While earlier studies had linked earthquakes in the same region to deep-injection wells used for disposal of fracking wastewater, this marks the first time tremors in the region have been tied directly to fracking, Simmers said. The five seismic events in March couldn't be easily felt by people.
A US government-funded report released in 2012 found that two worldwide instances of shaking can be attributed to actual extraction of oil and gas, as opposed to wastewater disposal in the ground a magnitude-2.8 quake in Oklahoma and a magnitude-2.3 quake in England. Both were in 2011.
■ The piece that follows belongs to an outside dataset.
Calculated properties

Ba2Sc2S5 (Ima2) was studied in BLYP, where its electron band mass equals 0.42 m_0.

Later, the Canadian government tied quakes in British Columbia's Horn River Basin between 2009 and 2011 to fracking. Those led to stricter regulations, which news reports indicated had little effect on the pace or volume of drilling.
The state says the company that set off the Ohio quakes was following rules and appeared to be using common practices. It just got unlucky, Simmers said.
Gerry Baker, associate executive director of the Interstate Oil and Gas Commission, said state regulators across the US will study the Ohio case for any implications for the drilling industry. A consortium of states has already begun discussions.